The military, he said, used "an unprecedented combination of power, precision, speed, flexibility, and, I would add, compassion."

"Baghdad was liberated in less than a month, possibly the fastest march on a capital in modern military history," Rumsfeld said.

He spoke to hundreds of desert camouflage-clad troops in a warehouse at the command headquarters for the Iraq campaign. Though the troops in Qatar were involved in command and logistics, not direct combat, they played a key role, the secretary said.

"You protected our country from a gathering danger and liberated the Iraqi people," Rumsfeld said. Later, he added: "You liberated a country, but how you did it will help transform the way we defend our country in the 21st century."

Rumsfeld is visiting the Gulf region this week to thank the troops and discuss the future American military presence with leaders of allied nations. He met with Sheik Hamad bin Khalifa Al Thani, Qatar's leader.

Rumsfeld also met with Australian Defense Minister Sen. Robert Hill, who is taking a similar tour of the region. Hill said Australia — which contributed several thousand troops to the war effort — was looking for ways to help with the postwar phase in Iraq.

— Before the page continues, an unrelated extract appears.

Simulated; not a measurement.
{"reaction": "B(NCO)3 → B(NCO)2 + NCO", "what": "Loss of NCO from tris(isocyanato)borane as a radical, in the gas", "ligands": {"NCO": "isocyanato"}, "about": "Each species is calculated as one uncharged molecule in vacuum, in its lowest form found, whatever its form in a real solid, liquid or vapour. Molecules are chosen to fill series, and some have never been made.", "series": ["Loss of NCO from M(NCO)3 as a radical, in the gas", "Loss of X from BX3 as a radical, in the gas", "Loss of NCO from B(NCO)Z2 as a radical, in the gas"], "method": {"program": "The DFT code, in Gaussian basis sets, with all electrons and scalar relativity (X2C).", "structures": "Shapes, conformers and spins were searched with the learned potential OrbMol-v2. The lowest few of each spin were then relaxed in PBE0-D3(BJ), which also gave the harmonic vibrations. That used x2c-TZVPPall on C and H, and the energies' basis on other atoms.", "energies": "Single points on those structures, each with a search for lower electronic states, in x2c-TZVPPall (quadruple zeta from K on) with added diffuse functions, and with no counterpoise correction. Open shells are unrestricted, and so is a singlet where that lowers it. Each species has the spin that is lowest in ωB97M-V, which is the main method. ωB97M(2) is a double hybrid.", "CCSD(T)": "On restricted Hartree–Fock orbitals, in x2c-TZVPPall, plus MP2's change on going to x2c-QZVPPall with added diffuse functions. Hf to Hg instead have cc-pwCVTZ-PP and cc-pwCVQZ-PP, with core potentials. The valence is correlated, with any shells just under it, and the rest is frozen. It isn't extrapolated to a complete basis.", "thermal_terms": "An ideal gas at 1 bar, of rigid rotors with PBE0-D3(BJ)'s unscaled harmonic vibrations. The entropy of modes under about 100 cm⁻¹ is damped by Grimme's formula. Only one conformer counts, so entropies and free energies of floppy molecules are rough. All the methods share these terms, and the spin–orbit shift.", "charges_and_bond_orders": "Intrinsic charges and spin populations come from the DFT code's own form of intrinsic atomic orbitals, and bond orders are Wiberg–Mayer indices in similar orbitals.", "spin_orbit_coupling": "Only degenerate radicals' first-order lowering is counted, from their PBE0 orbitals, or for a free atom from the DFT code's built-in PBE atom."}, "check_against_measurements": "This reaction counts as unchecked, as the check had too few cases like it. On 36 measured main-group bond enthalpies (nearly all to H, halogens or alkyls, and none of them to Ga or In), ωB97M-V is off by a mean of 10 kJ/mol (3.1%), and passes the marks that were set beforehand.", "check_of_the_search": "Of 139 random reactions that were searched again, with 2.5 times the effort and other random starts, 0 of 263 species and 2 of 32 saddles came out over 4 kJ/mol lower. The largest fall in a barrier was 41 kJ/mol (13%). The reaction enthalpies moved by a mean of 0.1 kJ/mol (0.04%). That leaves out 1 whose repeat hadn't ended.", "products_less_reactants": {"enthalpy_at_298_K_kJ_per_mol": {"ωB97M-V": 553.6, "PBE0-D3(BJ)": 538.5, "r²SCAN-D4": 522.3, "ωB97M(2)": 557.1, "CCSD(T)": 548.1}, "agreement": "The 5 values agree on its sign. They span 35 kJ/mol, or 6% of ωB97M-V's.", "its_parts_kJ_per_mol": {"ωB97M-V electronic energy": 567.5, "spin–orbit shift": -0.5, "PBE0-D3(BJ) zero-point energy": -16.9, "heating to 298 K": 3.6}, "PBE0-D3(BJ)_entropy_at_298_K_J_per_mol_K": 175, "ωB97M-V_Gibbs_energy_at_1_bar_kJ_per_mol": {"298 K": 502, "500 K": 464, "700 K": 427}, "D3(BJ)_dispersion's_part_of_PBE0's_value_kJ_per_mol": 6.7}, "the_broken_bond_in_PBE0-D3(BJ)": {"ligand": "NCO", "distances_Å": {"B–N": 1.424}, "bond_order": 1.06, "relaxed_force_constant_N_per_m": 510, "ligand's_intrinsic_charge_e": -0.18, "ligand's_Bader_charge_e": -0.78, "electronic_energy_to_part_the_unrelaxed_fragments_kJ_per_mol": 573, "their_relaxation_afterwards_kJ_per_mol": {"the rest": -18, "the ligand": -3}}, "ceilings_on_the_rate": {"method": "A rough ceiling, as no path was searched: the equilibrium constant, times the rate at which the two products would rejoin if every collision of hard spheres 5 Å across did so, and at most kT/h. A barrier to rejoining, a change of spin or the need to line up makes the real rate lower, perhaps by powers of ten. It's the forward rate alone, in the high-pressure limit, so a small molecule at a reactor's pressure can be far slower, and a surface far faster. The rates aren't checked against measurements, and an error of 10 kJ/mol changes one 8-fold at 300 °C. The methods share their entropies, whose error can be tenfold too, and isn't in the spread.", "200 °C": {"log10_of_the_rate_per_s": {"ωB97M-V": -41.9, "PBE0-D3(BJ)": -40.3, "r²SCAN-D4": -38.5, "ωB97M(2)": -42.3, "CCSD(T)": -41.3}, "spread_across_methods_in_powers_of_ten": 3.8, "in_ωB97M-V": {"set_by": "the products' parting", "ΔH_kJ_per_mol": 554, "log10_of_the_prefactor_of_exp(−ΔH/RT)_per_s": 19.2}}, "300 °C": {"log10_of_the_rate_per_s": {"ωB97M-V": -31.2, "PBE0-D3(BJ)": -29.9, "r²SCAN-D4": -28.4, "ωB97M(2)": -31.6, "CCSD(T)": -30.7}, "spread_across_methods_in_powers_of_ten": 3.2, "in_ωB97M-V": {"set_by": "the products' parting", "ΔH_kJ_per_mol": 553, "log10_of_the_prefactor_of_exp(−ΔH/RT)_per_s": 19.2}}, "400 °C": {"log10_of_the_rate_per_s": {"ωB97M-V": -23.7, "PBE0-D3(BJ)": -22.6, "r²SCAN-D4": -21.3, "ωB97M(2)": -24.0, "CCSD(T)": -23.3}, "spread_across_methods_in_powers_of_ten": 2.7, "in_ωB97M-V": {"set_by": "the products' parting", "ΔH_kJ_per_mol": 553, "log10_of_the_prefactor_of_exp(−ΔH/RT)_per_s": 19.2}}}, "species": [{"species": "B(NCO)3", "name": "tris(isocyanato)borane", "formula": "C3BN3O3", "spin": "singlet", "starts_relaxed": {"by the learned potential": 32, "by DFT, until clearly higher": 2}, "in_PBE0-D3(BJ)": {"bonds_to_the_centre": [{"ligand": "NCO", "count": 3, "distances_Å": {"B–N": 1.424}, "bond_order": 1.06, "relaxed_force_constant_N_per_m": 510, "ligand's_intrinsic_charge_e": -0.18}], "angles_degrees": {"N–B–N": [120]}, "centre's_charge_e": {"intrinsic": 0.55, "Bader": 2.33}, "dipole_moment_D": 0.0, "highest_filled_level_eV": -9.19, "orbital_gap_eV": 7.24, "zero_point_energy_kJ_per_mol": 122.4, "entropy_at_298_K_J_per_mol_K": 396, "strongest_harmonic_infrared_bands_[cm⁻¹,km/mol]": [[654, 86], [663, 63], [1103, 871], [1593, 934], [2368, 5118]], "atoms_Å": "B 0.000 0.000 0.000; O -2.342 -0.026 -2.760; C -1.552 0.183 -1.939; N -0.721 0.492 -1.125; O 1.958 2.967 0.684; C 1.435 1.935 0.633; N 0.946 0.835 0.660; O 0.383 -2.941 2.076; C 0.117 -2.117 1.306; N -0.225 -1.327 0.466"}}, {"species": "B(NCO)2", "name": "bis(isocyanato)boron", "formula": "C2BN2O2", "spin": "doublet", "⟨S²⟩_in_ωB97M-V": 0.754, "starts_relaxed": {"by the learned potential": 32, "by DFT, until clearly higher": 3}, "in_PBE0-D3(BJ)": {"bonds_to_the_centre": [{"ligand": "NCO", "count": 2, "distances_Å": {"B–N": 1.394}, "bond_order": 1.18, "relaxed_force_constant_N_per_m": 537, "ligand's_intrinsic_charge_e": -0.15}], "angles_degrees": {"N–B–N": [125]}, "centre's_charge_e": {"intrinsic": 0.31, "Bader": 1.62}, "centre's_intrinsic_spin_population": 0.86, "dipole_moment_D": 0.07, "highest_filled_level_eV": -6.02, "orbital_gap_eV": 3.87, "zero_point_energy_kJ_per_mol": 78.7, "entropy_at_298_K_J_per_mol_K": 339, "strongest_harmonic_infrared_bands_[cm⁻¹,km/mol]": [[600, 48], [645, 45], [1115, 314], [1652, 438], [2376, 3986]], "atoms_Å": "B 0.000 0.000 0.000; O -2.798 -0.805 2.213; C -1.947 -0.690 1.435; N -1.086 -0.636 0.598; O 2.405 -0.343 -2.734; C 1.581 -0.377 -1.919; N 0.704 -0.477 -1.104"}}, {"species": "NCO", "name": "the neutral radical of the isocyanato ligand", "formula": "CNO", "smiles": "[N]=C=O", "spin": "doublet", "⟨S²⟩_in_ωB97M-V": 0.764}], "run_times": ["search over shapes, conformers and spins, with the learned potential OrbMol-v2, 3 runs (3 to 10 atoms): 10 to 57 s each on 4 vCPUs (AMD EPYC).", "PBE0-D3(BJ) relaxations and vibrations, in the DFT code, 3 runs (3 to 10 atoms): 67 to 199 s each on 4 vCPUs (AMD EPYC, Intel Xeon).", "single points in four functionals, with PBE0's charges and bond orders, in the DFT code, 3 runs (3 to 10 atoms): 20 to 95 s each on 4 vCPUs (AMD EPYC).", "CCSD(T) in a triple-zeta basis, and MP2 in a quadruple-zeta one, in the DFT code (10 atoms): 113 s on 16 vCPUs (Intel Xeon).", "CCSD(T) in a triple-zeta basis, and MP2 in a quadruple-zeta one, in the DFT code (7 atoms): 184 s on 8 vCPUs (AMD EPYC).", "CCSD(T) in a triple-zeta basis, and MP2 in a quadruple-zeta one, in the DFT code (3 atoms): 20 s on 4 vCPUs (AMD EPYC).", "PBE0-D3(BJ) single points of the two unrelaxed fragments, in the DFT code (7 atoms): 8 s on 4 vCPUs (AMD EPYC)."]}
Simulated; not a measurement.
{"formula": "Sr2FeO3Cl", "space_group": "P4/nmm", "property": "Bader charges", "method": {"name": "r²SCAN+U (U = 2.5 eV on Fe), with Bader's analysis of the density", "program": "our DFT code", "known_error": "In our tests on over 100 crystals, our DFT code's and VASP's mean charges of an element differed by 0.01 e in the median, and by about 0.3 e at most, in perchlorates, where our DFT code's match a calculation with all the electrons."}, "notes": ["A Bader charge is not an oxidation state: in a salt it's usually smaller, and in an alloy it also counts how the atoms share the space.", "Our own script averages the atoms' charges, and gives any maximum of the density on a bond between two like atoms of a non-metal or metalloid to those atoms.", "The remaining notes are on the crystal's structure and ground state.", "In our tests on oxides, the gap in r²SCAN with a U missed measured ones by 0.5 eV on average, and was about as often too wide as too narrow.", "r²SCAN+U can choose the wrong magnetic order, or give one to a crystal that really has none."], "values": {"mean_charges_e": {"Sr": 1.6, "Fe": 1.8, "O": -1.39, "Cl": -0.82}, "mean_basin_volumes_Å3": {"Sr": 16.5, "Fe": 8.1, "O": 14.1, "Cl": 27.7}}, "structure": {"origin_choice": 2, "cell": {"a": 3.931, "c": 14.375}, "sites": [["Sr", "2c", 0.25, 0.25, 0.0958], ["Sr", "2c", 0.25, 0.25, 0.343], ["Fe", "2c", 0.25, 0.25, 0.7937], ["O", "2c", 0.25, 0.25, 0.9256], ["O", "4f", 0.75, 0.25, 0.2297], ["Cl", "2c", 0.25, 0.25, 0.5764]], "relaxed_in": "r²SCAN+U (U = 2.5 eV on Fe)", "starting_structure": "a measured one from the Crystallography Open Database"}, "ground_state": {"method": "r²SCAN+U", "program": "our DFT code", "energy_above_hull_meV_per_atom": 0, "magnetic_order": "antiferromagnetic"}, "run_times": {"this_property": ["Our DFT code, r²SCAN+U single point with Bader charges (28 atoms, 100 k-points, spin-polarised): 47 s on 16 vCPUs (AMD EPYC)."]}}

Fifty Australian air traffic controllers are headed to the Baghdad International Airport to help coordinate humanitarian aid flights, Hill said.

Although Rumsfeld said his trip to the region is not a "victory tour," he and Franks were clearly celebrating the American success in toppling Saddam Hussein's regime.

"Because of all of you, Iraqis are able to raise their voices in debate without fear of torture or death," Franks told the troops Monday.

Rumsfeld also lashed out at early critics of the war.

"There were a lot of hand wringers around, weren't there?" a grinning Rumsfeld said in response to a question about commentators second-guessing the war. Rumsfeld said a Washington humorist told him, "Never have so many been so wrong about so much."

The defense secretary also praised Franks for what Rumsfeld called a great plan with "brilliant execution."